Vevers or Veevers could also derive from weaver. Surnames thus are seen to have several origins, firstly from the name of the father with for example Fitzwilliam (or Macdonald  or Johnson), secondly from the person's home village or town, and thirdly from their occupation (Baker, Smith, Carter etc). 
The Huguenots
In my searches I've frequently come across the name Evers - you'll see above that there were quite a lot in Rothwell. This is a quite common name on the continent and there are suggestions that the Vevers line might have originated from Huguenot immigrants. The fact that Vevers and Evers predates both of the Huguenot migrations in the late 16th and 17th centuries, and very few are known to have made it up north makes me doubt this.

 Irish link

Some detail from my researches can be seen in an article I wrote for the Eivers web site. The Eivers, Ievers and other variants are an Irish family, some of whom I believe have a common origin along with the Vevers family, though I think it's likely that Vevers branched off well before the Eivers went to Ireland. See The Evre Family of Buckinghamshire and Their Eivers Descendents at Eivers website.
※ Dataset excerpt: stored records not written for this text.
La₂SeY₃ [P6₃/mcm, #193] | ML-DFT-r2SCAN | reflectivity for light of wavelength 650 nm: 56.1 %
Ba2SiSb6 [C2/m] | ML-DFT-r2SCAN | electronic density of states at the Fermi level N(EF): 0.243 per eV per atom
1. Mg-Al-Rh compound MgAlRh4 (No. 71): ML-r2SCAN meta-GGA R(450 nm) 63 %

SrAl₂HfO₆ [R3, No. 146] by ML-r2SCAN shifted to the HSE06 gap → refractive index for 589 nm light polarised normal to the c axis 1.90
SrAs [P-6m2] by ML-r2SCAN+rVV10 shifted to the HSE06 gap → refractive index for 589 nm light polarised normal to the c axis 2.74
Nd₂Mo₂O₇ [I4₁/a, No. 88] by ML-r2SCAN+U shifted to the HSE06 gap → refractive index for 589 nm light polarised normal to the c axis 2.34
Li4Pu2Bi2Br3F9 [R3] by ML-r2SCAN+rVV10 shifted to the HSE06 gap → refractive index for 589 nm light polarised normal to the c axis 1.98
Tl₆SeBr₄ [P4/mnc, No. 128] by ML-r2SCAN+rVV10 shifted to the HSE06 gap → refractive index for 589 nm light polarised normal to the c axis 2.95
AcNbO4 [I41/amd] by ML-r2SCAN shifted to the HSE06 gap → refractive index for 589 nm light polarised normal to the c axis 1.88
Ba2Gd3AlB4O14 [R32] by ML-r2SCAN shifted to the HSE06 gap → refractive index for 589 nm light polarised normal to the c axis 1.78
Rb4SbO5 [R3m] by ML-r2SCAN shifted to the HSE06 gap → refractive index for 589 nm light polarised normal to the c axis 1.76
Zn₂ScNbO₆ [R3, No. 146] by ML-r2SCAN+U shifted to the HSE06 gap → refractive index for 589 nm light polarised normal to the c axis 2.20
CdHgSeS [R3m] by ML-r2SCAN shifted to the HSE06 gap → refractive index for 589 nm light polarised normal to the c axis 2.72
MgCo₂V₂O₈ [I4₁cd, No. 110] by ML-r2SCAN+U shifted to the HSE06 gap → refractive index for 589 nm light polarised normal to the c axis 2.20
K5HCl4 [I4/mmm] by ML-r2SCAN+rVV10 shifted to the HSE06 gap → refractive index for 589 nm light polarised normal to the c axis 1.55
LiNiAlF6 [P312] by ML-r2SCAN+U shifted to the HSE06 gap → refractive index for 589 nm light polarised normal to the c axis 1.44
C₈H₂₄F₆P₂Pt [R3̄, No. 148] by ML-r2SCAN+rVV10 shifted to the HSE06 gap → refractive index for 589 nm light polarised normal to the c axis 1.64
PbZrTiSnO₆ [R3m, No. 160] by ML-r2SCAN shifted to the HSE06 gap → refractive index for 589 nm light polarised normal to the c axis 2.51
KGe [I4₁/acd, No. 142] by ML-r2SCAN shifted to the HSE06 gap → refractive index for 589 nm light polarised normal to the c axis 4.03
CdZnSeS [R3m] by ML-r2SCAN shifted to the HSE06 gap → refractive index for 589 nm light polarised normal to the c axis 2.59
Na₈Li₄Th₃Mo₁₂O₄₈ [R3, No. 146] by ML-r2SCAN shifted to the HSE06 gap → refractive index for 589 nm light polarised normal to the c axis 1.94
TlGaCu₂F₈ [I422, No. 97] by ML-r2SCAN shifted to the HSE06 gap → refractive index for 589 nm light polarised normal to the c axis 1.62
LuBi₂O₄At [P4/mmm, No. 123] by ML-r2SCAN shifted to the HSE06 gap + SOC → refractive index for 589 nm light polarised normal to the c axis 2.99
Sc4Ag3AuSe8 [R-3m] by ML-r2SCAN shifted to the HSE06 gap → refractive index for 589 nm light polarised normal to the c axis 3.73
Bi6MgTe10 [R-3m] by ML-r2SCAN+rVV10 shifted to the HSE06 gap → refractive index for 589 nm light polarised normal to the c axis 6.59
Sr3PdSn2O9 [P-3m1] by ML-r2SCAN shifted to the HSE06 gap → refractive index for 589 nm light polarised normal to the c axis 2.45
FeBr₃ [R3̄, No. 148] by ML-r2SCAN+U+rVV10 shifted to the HSE06 gap → refractive index for 589 nm light polarised normal to the c axis 2.74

ML-r2SCAN with HSE06 band edges gives a film of HfMo$_{2}$ on ZnTe (001) (remark: this method failed a lab check) an electron barrier of 1.24 eV.
ML-r2SCAN with HSE06 band edges predicts that Fe3Si on diamond(111) (remark: this method failed a lab check) has an electron barrier of 4.22 eV.
ML-r2SCAN with HSE06 band edges gives a film of V$_{2}$AlC on GaSb (001) (remark: this method failed a lab check) an electron barrier of 0.33 eV.
ML-r2SCAN with HSE06 band edges predicts that a film of CoSi$_{2}$ on 4H-SiC (000-1) (remark: this method failed a lab check) has an electron barrier of 1.34 eV.
ML-r2SCAN with HSE06 band edges gives a film of RhSi on diamond (001) (remark: this method failed a lab check) an electron barrier of 4.64 eV.
ML-r2SCAN with HSE06 band edges gives a film of CuGa$_{2}$ on 3C-SiC (110) (remark: this method failed a lab check) an electron barrier of 0.72 eV.
ML-r2SCAN with HSE06 band edges gives a film of Eu on AlGaN$_{2}$ (000-1) (remark: this method failed a lab check) an electron barrier of 2.15 eV.
ML-r2SCAN with HSE06 band edges predicts that ScP on Ga2AsSb(001) (remark: this method failed a lab check) has an electron barrier of 0.15 eV.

Properties predicted by machine learning (not calculations):

Calculations on C11H19ClN2Pd (#2) with ML-HSE yield a predicted bandgap energy of 4.1 eV.
Calculations on BaCaZr2O6 (#44) with ML-r²SCAN yield an average linear thermal expansivity at room temperature of 9 10⁻⁶/K.
Calculations on the Br_{O} defect in SrIn2O4 (#62) with ML-r2SCAN with HSE06 band edges (remark: further charges may be stable) yield a transition level ε(0/+) measured from the VBM of 3.5 eV.
With ML-r²SCAN, we obtain for Hf5Sn3(0001) (#193) a vacuum work function of 3.5 eV.
With ML-r²SCAN, we obtain for amorphous Zr83Si17 oxynitride with 74% N (remark: a learned potential made the glass) an ε(0) of 27.
Calculations on the Cd(10-10)–ML PtSe2 interface with ML-r2SCAN+rVV10 with HSE06 band edges (remark: this method failed a lab check) yield an n-type SBH of 0.7 eV.
With ML-r²SCAN, we obtain for AgTiSiO4(101) (#62) an E_vac − E_VBM of 4.0 eV.
With ML-r²SCAN, we obtain for Ca2CoRhSn4(010) (#38) a vacuum work function of 3.9 eV.
Calculations on the LiB3O5(210)/K2Se3(010) heterojunction with ML-r2SCAN+rVV10 with HSE06 band edges yield a valence-band offset (LiB3O5 minus K2Se3) of -3.8 eV.
Calculations on Sr2Ca10Ga2Bi13As(112) (#123) with ML-r²SCAN yield a vacuum work function of 3.6 eV.
Calculations on Cs3ZnF8 (#186) with ML-r2SCAN+U yield a static dielectric constant of 7.
With ML-r2SCAN with hybrid band edges, we obtain for the Ge2Nb2O7/GaAs interface (remark: a learned potential made the glass; this method failed a lab check) a CBO (Ge2Nb2O7 relative to GaAs) of 0.9 eV.
Calculations on MgGaAlO4 (P4122) with ML-r²SCAN yield a hole effective mass mh* of 2.9 mₑ.
Calculations on a-HfO2–Ta2O5–GeO2 (59.4 mol% HfO2, 21.2 mol% Ta2O5, 19.4 mol% GeO2) with ML-r²SCAN (remark: a learned potential made the glass) yield an ε(0) of 16.
With ML-r2SCAN+rVV10, we obtain for a-In2O3–Ta2O5–Ga2O3 (59 mol% In2O3, 31 mol% Ta2O5, 10 mol% Ga2O3) (remark: a learned potential made the glass) a gravimetric density of 7.2 g/cc.
Calculations on a Mo3Si contact on 4H-SiC(000-1) with ML-r²SCAN yield an interfacial energy σ of 2.2 J m-2.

Approximate values from a learned model for known or invented materials (not simulated directly).

* Sr2CoSbO6 (P21/c), (110) surface: ML-r2SCAN+U VBM depth below vacuum 4.99 eV
* Sc₄Cs₂O₇ (P1, #1), (11̄0) surface: ML-DFT-r2SCAN VBM depth below vacuum 3.92 eV
* MgBa₂As₂ (Ibam, #72), (010) surface: ML-r2SCAN+rVV10 VBM depth below vacuum 2.86 eV
* Mo₂Ag₂Mg₂HfO₁₁ (P1̄, #2), (001) surface: ML-DFT-r2SCAN VBM depth below vacuum 6.30 eV
* CdCa₅O₆ (C2/m, #12), (131) surface: ML-DFT-r2SCAN VBM depth below vacuum 4.34 eV
* Sr6Mg4Be3Zn3Cd2Sb12 (C2), (10-1) surface: ML-DFT-r2SCAN VBM depth below vacuum 4.01 eV
* ZnBaO₂ (Cmcm, #63), (010) surface: ML-DFT-r2SCAN VBM depth below vacuum 4.46 eV
* ordered CdTe₀.₇₅Se₀.₂₅ (P3m1, #156), (112̄0) surface: ML-r2SCAN+rVV10 VBM depth below vacuum 5.64 eV
* Y₂Ra₂O₅ (Ima2, #46), (010) surface: ML-r2SCAN+rVV10 VBM depth below vacuum 4.58 eV
* Rb₂GeTeO₆ (R3, #146), (112̄6) surface: ML-DFT-r2SCAN VBM depth below vacuum 4.82 eV
* MoMnSr₂N₄ (Pmmn, #59), (100) surface: ML-DFT-r2SCAN VBM depth below vacuum 2.98 eV
* VPaO₅ (C2/c, #15), (111̄) surface: ML-r2SCAN+rVV10 VBM depth below vacuum 7.99 eV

Machine-learning estimates for materials that may not exist (not calculations)

| Formula | Space group | Method | Transverse sound velocity [km s⁻¹] |
|---|---|---|---|
| monoclinic CsHoTe₂ | P2/m | ML-r2SCAN+rVV10 | 1.72 |
| Ti5Ru5Sb | P3m1 | ML-r²SCAN | 3.27 |
| orthorhombic VRhSn | Pnma | ML-r²SCAN | 2.42 |
| tetragonal FeAuIr₂ | P4/mmm | ML-r²SCAN | 2.24 |
| orthorhombic Ba₃Mg₆Pd₅W | F222 | ML-r²SCAN | 1.69 |
| monoclinic La₂Mn₈FeGeC₂ | Cm | ML-r²SCAN | 2.86 |
| monoclinic Ni₁₁Pd₂Ru₂ | C2/m | ML-r²SCAN | 3.06 |
| triclinic Mn₂Al₃Cr(VO₄)₆ | P1 | ML-r2SCAN+U | 3.88 |
| rhombohedral KSmSe₂ | R3̄m | ML-r2SCAN+rVV10 | 2.31 |
| tetragonal TiZnAu | P4/nmm | ML-r²SCAN | 1.96 |
| rhombohedral V₇Sn₄ | R3̄m | ML-r²SCAN | 2.88 |
| monoclinic FrCuAg₃As₅Se₁₀ | C2 | ML-r2SCAN+rVV10 | 1.37 |
| Y2Ni3PdO4 | P-4m2 | ML-r²SCAN | 2.49 |
| hexagonal V₄AuC₂As | P6̄m2 | ML-r²SCAN | 3.35 |
| orthorhombic Sc₆YPd₅ | Immm | ML-r²SCAN | 2.28 |
| μ-Ta₇Co₆ | - | ML-r²SCAN | 2.69 |
| Y2ZnTiO6 | P21/c | ML-r2SCAN+U | 3.75 |
| hexagonal tristrontium silicate | P6₃mc | ML-r²SCAN | 3.26 |
| Y2CuGe2 | C2/m | ML-r²SCAN | 3.07 |
| monoclinic SrMg₁₁Cu | C2/m | ML-r²SCAN | 3.21 |
| cubic Sr₆Ag₅Br₃OF₂ | I23 | ML-r2SCAN+rVV10 | 1.72 |
| Y2IrPdP2 | P-6m2 | ML-r²SCAN | 2.53 |
| Mo2IrPt9 | P4/mmm | ML-r²SCAN | 2.30 |
| rhombohedral Sc₃BPt₇S | R3̄m | ML-r²SCAN | 1.98 |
Task: estimate the ML-r²SCAN and r²SCAN+rVV10 result for Al2MgTe2Se2 (P1).
Answer: static dielectric constant 8

Task: estimate the ML-r²SCAN and r²SCAN+rVV10 result for Sb2P4PtS7 (P21).
Answer: static dielectric constant 14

I discuss in the Eivers site how the peerage may not be extinct. What happened was that after Ralph died in 1707, it was presumed that no more heirs were alive. It could only go to a direct male descendent of the first baron Evre but it is possible there may be still be a blood line in existance in Ireland. This isn't likely to benefit anybody in the Vevers line, since even if a connection can be proven it's likely to have diverged earlier than the first baron was created in the 1500's. Also I don't think any of the current Eure family who live in North Carolina will connect either. I think it's  possible that they descended from Robert d'Evre who went to the Isle of Axholme in Lincolnshire in the late 13th century.

I have also considered the possibility of the name continuing through an illegitimate line. Quite a number of Evers are to be found in Malton after the main family had disappeared. This could equally likely have happened with the early Potterton family which possibly became Vevers.

It's interesting to think that the Vevers family may descended from a noble family but it's worth remembering that everybody is said to have descended one way or another from Alfred the Great.

It's fairly easy to calculate that going back to my great great great grandfather, 57 people (men and women) from non Vevers families  have gone to make me, and if you go back to 1500 we're up to about half a million, so there's not a lot of original Vevers blood in my lineage. Far less the blood of the ancient Evre family. If you keep going back to the Norman conquest I, and everybody else living have more ancestors than the entire population of all the people who have ever lived.

Given that this is not possible, it indicates that most lines have interbred probably several times over.

There are numerous examples of illegitimacy and where the name follows the female line, and as we see with Richard Wilkinson, a name change. There are also a lot of people who we can only guess at because of gaps in the records, and who have left nothing to indicate that they ever lived. However because Vevers is a relatively uncommon name we have a better chance than most following the lines back to an early age.